It’s so easy to sound like an idiot.
If you go on Facebook right now, odds are there is a trending story based on something someone said. And with tools like Twitter, it’s easier than ever to ‘say’ something you probably shouldn’t – and those are the things that really follow you around. It’s much more difficult to sound smart.
I have a natural inclination to abstain from conversation a lot of the time. Recently, it’s become clear to me that it’s served me well, and I’ve made some personal “rules” or goals to keep it that way:
1.) Avoid arguments. It is impossible to win an argument. Generally, “winning” comes with building some resentment in the other party. Disagreements can and should exist, and different viewpoints can be discussed with open minds, but once it becomes an “argument” I get out.
2.) Don’t volunteer opinions. This is hard, because as humans we care most about ourselves and our opinions. I try to avoid giving any opinions without being specifically asked. Why? I’m not sure really; maybe that shows that someone cares to actually hear it. I certainly form opinions (or can do so on the spot) but they are kind of like excuses and assholes.
3.) Don’t speak unless I have something worth saying. Is what I’m about to say going to add any substance to the conversation? Is it new or interesting or valuable information? Am I even sure that what I’m saying is accurate? If not, maybe just shut my pie hole.
4.) Be succinct. If I have a thought to express, I express it one time (i.e. I avoid saying the same thing over and over in different words). My rule of thumb is try to express the thought without having to take another breath.

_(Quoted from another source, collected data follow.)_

Simulation summary

With GGA-PBE, we obtain for Cd2Hg2S2TeSe (Pm, monoclinic) (+0.8% uniaxial deformation along [001]) a strain energy per atom of 0.213 meV atom⁻¹ and a uniaxial stress (tension positive) of 0.329 GPa.
Calculations on α-bismuth selenide ((0001) in-plane biaxial strain of +1.6%) with PBE+D3(BJ) yield a strain energy per atom of 3.577 meV atom⁻¹ and an average of the two in-plane principal stresses (tension taken as positive) of 1.260 GPa.
With SevenNet-0 (machine-learned potential), we obtain for a two-dimensional crystal of thallium iodide (biaxial in-plane strain ε = +0.5%) a strain energy per atom of 0.216 meV atom⁻¹ and an avg. in-plane σ2D (tension > 0) of 0.106 N/m.
With GGA-PBE, we obtain for hexagonal barium titanate (P6_3/mmc, hexagonal) (-1% uniaxial deformation along [1-100]) a strain energy per atom of 0.938 meV atom⁻¹ and a uniaxial stress (tension positive) of -2.183 GPa.
Calculations on alpha-Zr2N2S (biaxially strained by +2.4% in the (11-20) plane, cell otherwise fixed) with PET-OMat-S+D3(BJ) (machine-learned potential) yield a strain energy per atom of 17.84 meV atom⁻¹ and an average of the two in-plane principal stresses (tension taken as positive) of 7.880 GPa.
Calculations on HfZrCl8 (P-1, triclinic) ((100) in-plane biaxial strain of -1.2%) with PET-MAD-S 1.6+D3(BJ) (machine-learned potential) yield a strain energy per atom of 0.514 meV atom⁻¹ and an average of the two in-plane principal stresses (tension taken as positive) of -0.258 GPa.
With r²SCAN, we obtain for In2AsP (P3m1) (+2% biaxial strain in the (0001) plane) a strain energy per atom of 8.733 meV atom⁻¹ and an average of the two in-plane principal stresses (tension taken as positive) of 2.530 GPa.
Calculations on Na2TaNbO6 (R3, rhombohedral) ((0001) in-plane biaxial strain of +1%) with GGA-PBEsol yield a strain energy per atom of 1.640 meV atom⁻¹ and an average of the two in-plane principal stresses (tension taken as positive) of 2.469 GPa.
With GGA-PBEsol, we obtain for Ge2Sb2S5 (Cm) (-1% biaxial strain in the (001) plane) a strain energy per atom of 2.079 meV atom⁻¹ and an average of the two in-plane principal stresses (tension taken as positive) of -1.339 GPa.
Calculations on TiSn2S3Se3 (P3m1, trigonal) (uniaxial ε_[1-100] = -2.4%, ε⊥ = 0) with PBE+D3(BJ) (remark: doubtful: the cells may differ in a second way, such as a distortion that only some of them made, so their differences needn't come from the stated change) yield a strain energy per atom of 4.987 meV atom⁻¹.
With rev-vdW-DF2, we obtain for PbZnBiCl (P-6m2, hexagonal) ((0001) in-plane biaxial strain of +2%) (remark: doubtful) a strain energy per atom of 4.285 meV atom⁻¹.
Calculations on BaHgPb (C2/m, monoclinic) ((001) in-plane biaxial strain of +1.5%) with SevenNet-0 (machine-learned potential) yield a strain energy per atom of 1.741 meV atom⁻¹ and an average of the two in-plane principal stresses (tension taken as positive) of 0.512 GPa.
With GGA-PBE, we obtain for Ba2TiSnO6 (P4/mmm, tetragonal) ((001) in-plane biaxial strain of +1%) a strain energy per atom of 2.203 meV atom⁻¹ and an average of the two in-plane principal stresses (tension taken as positive) of 2.720 GPa.
Calculations on In4PSb3 (Cm, monoclinic) ((010) in-plane biaxial strain of +1.6%) with PET-OMAD-S+D3(BJ) (machine-learned potential) yield a strain energy per atom of 4.268 meV atom⁻¹ and an average of the two in-plane principal stresses (tension taken as positive) of 1.385 GPa.
Calculations on MgCd2HgTe4 (Pm, monoclinic) (shear strain of +1.12% between the [010] and [100] directions) with PET-OMat-S (machine-learned potential) yield a strain energy per atom of 0.229 meV atom⁻¹ and a stress in shear of 0.172 GPa.
Calculations on a two-dimensional crystal of CdZnCl4 (biaxial in-plane strain ε = +3.6%) with GGA-PBE yield a strain energy per atom of 12.74 meV atom⁻¹ and an avg. in-plane σ2D (tension > 0) of 1.473 N/m.
Calculations on gadolinium cuprate (I4/mmm, tetragonal) ((001) in-plane biaxial strain of -1.5%) with MACE-MPA-0 (machine-learned potential) yield a strain energy per atom of 7.080 meV atom⁻¹ and an average of the two in-plane principal stresses (tension taken as positive) of -5.933 GPa.
With GGA-PBEsol, we obtain for PbSnSSe (Pmm2, orthorhombic) (-4.5% uniaxial deformation along [001]) a strain energy per atom of 7.894 meV atom⁻¹ and a uniaxial stress (tension positive) of -2.068 GPa.
With GGA-PBEsol, we obtain for YScInN3 (P3m1, trigonal) ((11-20) in-plane biaxial strain of -0.8%) a strain energy per atom of 2.216 meV atom⁻¹ and an average of the two in-plane principal stresses (tension taken as positive) of -3.187 GPa.
With r²SCAN, we obtain for SnSi3C4 (P-43m, cubic) (uniaxial ε_[111] = -3.6%, ε⊥ = 0) a strain energy per atom of 23.65 meV atom⁻¹ and a uniaxial stress (tension positive) of -18.43 GPa.
With GGA-PBE, we obtain for Ba2SI2 (Ibam) (+1.5% uniaxial strain along [010]) a strain energy per atom of 0.782 meV atom⁻¹ and a uniaxial stress (tension positive) of 0.363 GPa.
Calculations on β-silicon nitride ((11-20) in-plane biaxial strain of +1.5%) with MACE-MPA-0 (machine-learned potential) yield a strain energy per atom of 6.802 meV atom⁻¹ and an average of the two in-plane principal stresses (tension taken as positive) of 6.723 GPa.
Calculations on LiSbS2 (R-3m) (-1% uniaxial strain along [11-20]) with PET-OMat-S+D3(BJ) (machine-learned potential) yield a strain energy per atom of 0.502 meV atom⁻¹ and a uniaxial stress (tension positive) of -0.810 GPa.
Calculations on AgCuAl2 (P-6m2, hexagonal) ((0001) in-plane biaxial strain of -1.5%) with EAM (force field) (remark: doubtful: it relaxed to a cell whose proportions differ from the given one's by over 8%) yield a strain energy per atom of 4.421 meV atom⁻¹ and an average of the two in-plane principal stresses (tension taken as positive) of -3.086 GPa.
Calculations on Si6C5Ge (Cm, monoclinic) (biaxially strained by +1% in the (001) plane, cell otherwise fixed) with PET-OMAD-S (machine-learned potential) yield a strain energy per atom of 3.368 meV atom⁻¹ and an average of the two in-plane principal stresses (tension taken as positive) of 4.456 GPa.
Calculations on InGaPSb (R3m) (+1.5% biaxial strain in the (0001) plane, other dimensions held) with GGA-PBEsol yield a strain energy per atom of 5.029 meV atom⁻¹ and an average of the two in-plane principal stresses (tension taken as positive) of 2.013 GPa.
Calculations on beta′-AgZn (biaxially strained by -2.25% in the (001) plane, cell otherwise fixed) with LAK (remark: doubtful) yield a strain energy per atom of 10.82 meV atom⁻¹.
With GGA-PBE, we obtain for TaNbO5 (Pmc2_1, orthorhombic) (uniaxial ε_[010] = +1.5%, ε⊥ = 0) a strain energy per atom of 0.369 meV atom⁻¹ and a uniaxial stress (tension positive) of 0.727 GPa.
With DFT-LDA, we obtain for wurtzite beryllium oxide ((0001) in-plane biaxial strain of +1%) a strain energy per atom of 2.278 meV atom⁻¹ and an average of the two in-plane principal stresses (tension taken as positive) of 5.404 GPa.
With PET-OMat-S (machine-learned potential), we obtain for ScAg2 (I4/mmm, tetragonal) (+1.5% uniaxial deformation along [110]) a strain energy per atom of 1.673 meV atom⁻¹ and a uniaxial stress (tension positive) of 1.909 GPa.
With PET-OMAD-S (machine-learned potential), we obtain for AgCu5Sn2 (Pmm2) (-0.8% biaxial strain in the (001) plane) a strain energy per atom of 0.744 meV atom⁻¹ and an average of the two in-plane principal stresses (tension taken as positive) of -1.024 GPa.
With GFN1-xTB (tight binding), we obtain for Al3InP4 (Amm2, orthorhombic) (+2.25% uniaxial deformation along [100]) a strain energy per atom of 2.990 meV atom⁻¹ and a uniaxial stress (tension positive) of 1.840 GPa.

5.) Be exact. It’s more important to communicate clearly than to impress with your vocabulary or be frilly, and being economical with language is so sexy. I hate repeating myself anyway – so I try to just spit it out right the first time.
6.) Don’t use the word “actually” in conversation. For example, if someone asks “What have you been up to?” we tend to have this natural cadence of saying “oh I’ve actually been doing a lot of [whatever].” When I say “actually” it either tells you that you should be impressed or surprised but who cares – just state it and own it.
7.) Avoid filler words and sounds. Silence is so much cleaner than “uh,” “um,” “erm,” etc.
8.) Avoid saying “I” whenever possible. This doubles for emailing/written communication as well – keep the emphasis on the other party and avoid talking about myself unless asked.
9.) Don’t talk shit about anyone. This is the most important one! When I talk shit, it always gets shared, it gets around, and it bites me somehow. Just don’t do it.
10.) Pause before speaking to think. This helps me think through all the above and prevents me from blurting out the idiot garbage. It also shows that I truly listened and are being thoughtful about what was just said to me.
The result of this approach is having a conversation that is much more focused on the other individual(s). People love to talk about themselves, and they love when people listen, and you’re accomplishing both of those things. Suddenly, you’ll be thought of as a great conversationalist! It’s endearing.
I really enjoy being the third party in conversations because of this. Very frequently, I don’t have anything worth saying. But, I can shut up, listen, and contribute where appropriate. It’s in these interactions that I find myself learning the most. Maybe that makes me hard to hang out with one-on-one…I’d like to hear your feedback on that.
Results may vary. But when in doubt, just shut up.